Several months ago I recently engaged in an initially slightly cheeky (FB) response to an IS (International Socialists) advocate on Facebook. The article itself was a rather idealistic perspective that Lenin's approach to party organisation is what led the Bolsheviks not to fall into line (as other social democratic parties) into supporting their national capitalist classes in the First World War and lead a succesful revolution. Those particular topics can be reviewed at another time (the first thing to realise is that the political conditions of contemporary post-industrial society are somewhat different to the 1917 Russian Empire at the brink of invasion). What is of immediate interest was the response as an example of selection bias and groupthink.
The question was intitally proposed: What, if anything, do modern day socialists have to learn from Lenin? and my response was Don't set up a single-party state and engage in a 'Red Terror'. Oh, and end grain requisitions (prodrazvyorstka). Seriously, you don't want to have to do Kronstadt again.
The initial argument was that extreme measures were justified under the circumstances. That grain requisitions were justified because people in the cities would have starved otherwise and that the "White Terror" was worse than what was described as the "so-called" Red Terror.
These claims are, unfortunately for this particular breed of Leninists, is contrary to the facts.
If the peasants were allowed to sell surplus grain rather than having it confiscated they would have produced more. Which is actually what happened when the food requisitions (prodrazvyorstka) was replaced with a "food tax" (prodnalog) in 1924.
As for the Red Terror there was nothing "so-called" about it. It was official Soviet policy and, ironically enough, was a direct result of the policy of grain requisitions. Despite unsubstantiated claims to the contrary, in terms of sheer number of terrorist deaths, the Red Terror was indeed much worse than the White. c.f.,
Nicolas Werth, Crimes and Mass Violence of the Russian Civil Wars (1918-1921), Online Encyclopedia of Mass Violence, [online], published on 21 March 2008, URL : http://www.massviolence.org/Crimes-and-mass-violence-of-the-Russian-civi...
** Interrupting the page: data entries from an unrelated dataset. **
beryllium-doped tetragonal HfO2 (space group P42/nmc) with Be on 9.38% of its cation sites and compensating vacancies on 4.69% of its O sites, no applied stress, one SQS realization with cell contents Hf29Be3O61 by DFT (PBEsol) (remark: not checked against measurements; the tetragonal cell is distorted, and is tetragonal only on average) -> shortest edge of the pseudocubic cell 5.043 Å, middle edge of the pseudocubic cell 5.058 Å, longest edge of the pseudocubic cell 5.162 Å
calcium-doped tetragonal Hf0.5Zr0.5O2 (space group P42/nmc) with Ca on 3.12% of its cation sites and compensating vacancies on 1.56% of its O sites, εxx = εyy = -1% referred to the polar phase's (111) plane, this phase's own lowest-energy orientation, one SQS realization, Zr16Hf15CaO63 by r2SCAN+rVV10 (remark: not checked against measurements; the tetragonal cell is distorted, and is tetragonal only on average) -> shortest edge of the pseudocubic cell 5.090 Å, middle edge of the pseudocubic cell 5.100 Å, longest edge of the pseudocubic cell 5.161 Å
12.5 cat.% La-doped tetragonal (P42/nmc) ZrO2 with charge-compensating vacancies on 3.12% of the oxygen sites and the dopants filling consecutive cation planes perpendicular to the c axis of the polar phase, Zr28La4O62 supercell, zero stress by hybrid DFT (HSE06) (remark: not checked against measurements; the tetragonal cell is distorted, and is tetragonal only on average) -> shortest edge of the pseudocubic cell 5.147 Å, middle edge of the pseudocubic cell 5.199 Å, longest edge of the pseudocubic cell 5.207 Å
ZrO2 (T phase, P42/nmc symmetry), pinned to the (101) surface mesh of the polar phase at +3% biaxial strain, own lowest-energy film orientation by DFT (r2SCAN) (remark: not checked against measurements; the tetragonal cell is distorted, and is tetragonal only on average) -> shortest edge of the pseudocubic cell 5.081 Å, middle edge of the pseudocubic cell 5.224 Å, longest edge of the pseudocubic cell 5.254 Å
Te-doped t-HfO2 (P42/nmc, 6.25% Te on cation sites), no applied stress, one SQS realization with cell contents Hf30Te2O64 by DFT (PBEsol) (remark: not checked against measurements; the tetragonal cell is distorted, and is tetragonal only on average) -> shortest edge of the pseudocubic cell 5.078 Å, middle edge of the pseudocubic cell 5.086 Å, longest edge of the pseudocubic cell 5.193 Å
polar o-HfO2 with 3.12% of the cations replaced by Ba and 1.56% of the O sites left vacant as compensation, εxx = εyy = -1% referred to the polar phase's (001) plane, this phase's own lowest-energy orientation, one SQS realization, Hf31BaO63 by r2SCAN+rVV10 (remark: not checked against measurements) -> shortest edge of the pseudocubic cell 4.969 Å, middle edge of the pseudocubic cell 5.103 Å, longest edge of the pseudocubic cell 5.200 Å
tetragonal (P42/nmc) ZrO2 co-doped with 6.25 at.% La and 3.12 at.% Mo (cation basis), no applied stress, one SQS realization with cell contents Zr29La2MoO64 by DFT (r2SCAN) (remark: not checked against measurements) -> shortest edge of the pseudocubic cell 5.129 Å, middle edge of the pseudocubic cell 5.154 Å, longest edge of the pseudocubic cell 5.244 Å
antipolar Pbca phase of Hf0.5Zr0.5O2 with Mg substituted on 3.12% of the cation sites and 1.56% of the O sites vacant for charge compensation, no applied stress, one SQS realization with cell contents Zr16Hf15MgO63 by DFT-LDA (remark: not checked against measurements) -> shortest edge of the pseudocubic cell 4.966 Å, middle edge of the pseudocubic cell 5.028 Å, longest edge of the pseudocubic cell 5.186 Å
antipolar Pbca phase of ZrO2 with Sc substituted on 6.25% of the cation sites and 1.56% of the O sites vacant for charge compensation, εxx = εyy = -3% referred to the polar phase's (111) plane, this phase's own lowest-energy orientation, one SQS realization, Zr30Sc2O63 by DFT (PBEsol) (remark: not checked against measurements) -> shortest edge of the pseudocubic cell 4.980 Å, middle edge of the pseudocubic cell 5.029 Å, longest edge of the pseudocubic cell 5.179 Å
polar orthorhombic (Pca21) HfO2 with Ti on 6.25% of the cation sites, εxx = εyy = -1% referred to the polar phase's (001) plane, this phase's own lowest-energy orientation, one SQS realization, Hf30Ti2O64 by r2SCAN+rVV10 (remark: not checked against measurements) -> shortest edge of the pseudocubic cell 4.949 Å, middle edge of the pseudocubic cell 5.060 Å, longest edge of the pseudocubic cell 5.170 Å
monoclinic (P21/c) ZrO2 with Ge on 3.12% of the cation sites and Ti on 3.12% of the cation sites, stress-free, one quasi-random Zr30GeTiO64 cell by DFT-LDA (remark: not checked against measurements) -> shortest edge of the pseudocubic cell 5.069 Å, middle edge of the pseudocubic cell 5.148 Å, longest edge of the pseudocubic cell 5.245 Å
lead-doped tetragonal Hf0.5Zr0.5O2 (space group P42/nmc) with Pb on 6.25% of its cation sites and compensating vacancies on 3.12% of its O sites, no applied stress, one SQS realization with cell contents Hf15Zr15Pb2O62 by DFT-LDA (remark: not checked against measurements; the tetragonal cell is distorted, and is tetragonal only on average) -> shortest edge of the pseudocubic cell 5.068 Å, middle edge of the pseudocubic cell 5.075 Å, longest edge of the pseudocubic cell 5.121 Å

But here is where things became very strange. One participant, when confronted by the Werth article simple responded: Sorry still not convinced & i contest these 'facts'. So I inquired Please explain what would convince you then, and what your contests actually are. Would *anything* convince you?. There was no response to this.
On the matter of the grain requisitions it was suggested that cities couldn't buy any grain because they had no money; thus they had to take it by force. But if there was an allowance to sell grain, then the productivity would have increased. Simplfying, the grain requisition method was 'war communism' and the 'food tax' method was 'N.E.P.'. Lenin's comments on the N.E.P. are interesting: He also considered it a "strategic retreat", "a severe defeat" and "reverting to capitalism", compared to the "direct communist approach"(!) of food appropriation.
These sorts of arguments would be raised by Stalin as he instituted the system of food quotas, the criminalisation of gleaning, and eventually the that all food was social property - with the results of millions of deaths of the holodomor. The possibility that one could have democratic ownership and market relations seemed rather foreign to both minds.
It was pointed out that Trostky, in a rather intelligent piece, the fallacy of attempting to plan everything, albeit without taking into account incentives to production.
If a universal mind existed, of the kind that projected itself into the scientific fancy of Laplace – a mind that could register simultaneously all the processes of nature and society, that could measure the dynamics of their motion, that could forecast the results of their inter-reactions – such a mind, of course, could a priori draw up a faultless and exhaustive economic plan, beginning with the number of acres of wheat down to the last button for a vest. The bureaucracy often imagines that just such a mind is at its disposal; that is why it so easily frees itself from the control of the market and of Soviet democracy. But, in reality, the bureaucracy errs frightfully in its estimate of its spiritual resources...
Economic accounting is unthinkable without market relations.
Would the advocates from the International Socialists, an apparently Troksyist organisation, agree with this over Lenin's argument that direct appropriation is the better method?
Apparently not. Lenin's "strategic retreat" was another sign ofhis genius!
"It shows that Lenin was prepared to make good decisions even when they went against his original idea. That's good leadership."
This isn't an example of political analysis, it's theology. The possibility that Lenin was actually wrong on the matter of grain requisitions is an alien notion to such individuals. Which raises the question of whether they actually think he was wrong on anything?
Groupthink and selection bias are well known limitations in human reason. The former helps us establish bonds with others. We like to say thinks which our friends and colleagues agree with regardless of their veracity. As the bond is established we prefer to select those articles and arguments which agree with such ideas - and exclude those who offer alternatives.
Which is why that a unwavering commitment to truth and justice is a difficult path to take. It requires being prepared to face a degree of social exclusion when presenting unpopular ideas to others. Yet it is this very commitment and preparedness that differentiates an organisation which is able to accept diversity within its own ranks and develop policy positions that genuinely evolve through the best possible evidence - and organisation which, regardless of any good intentions, have the mindset that will lead to cultic sectarianism.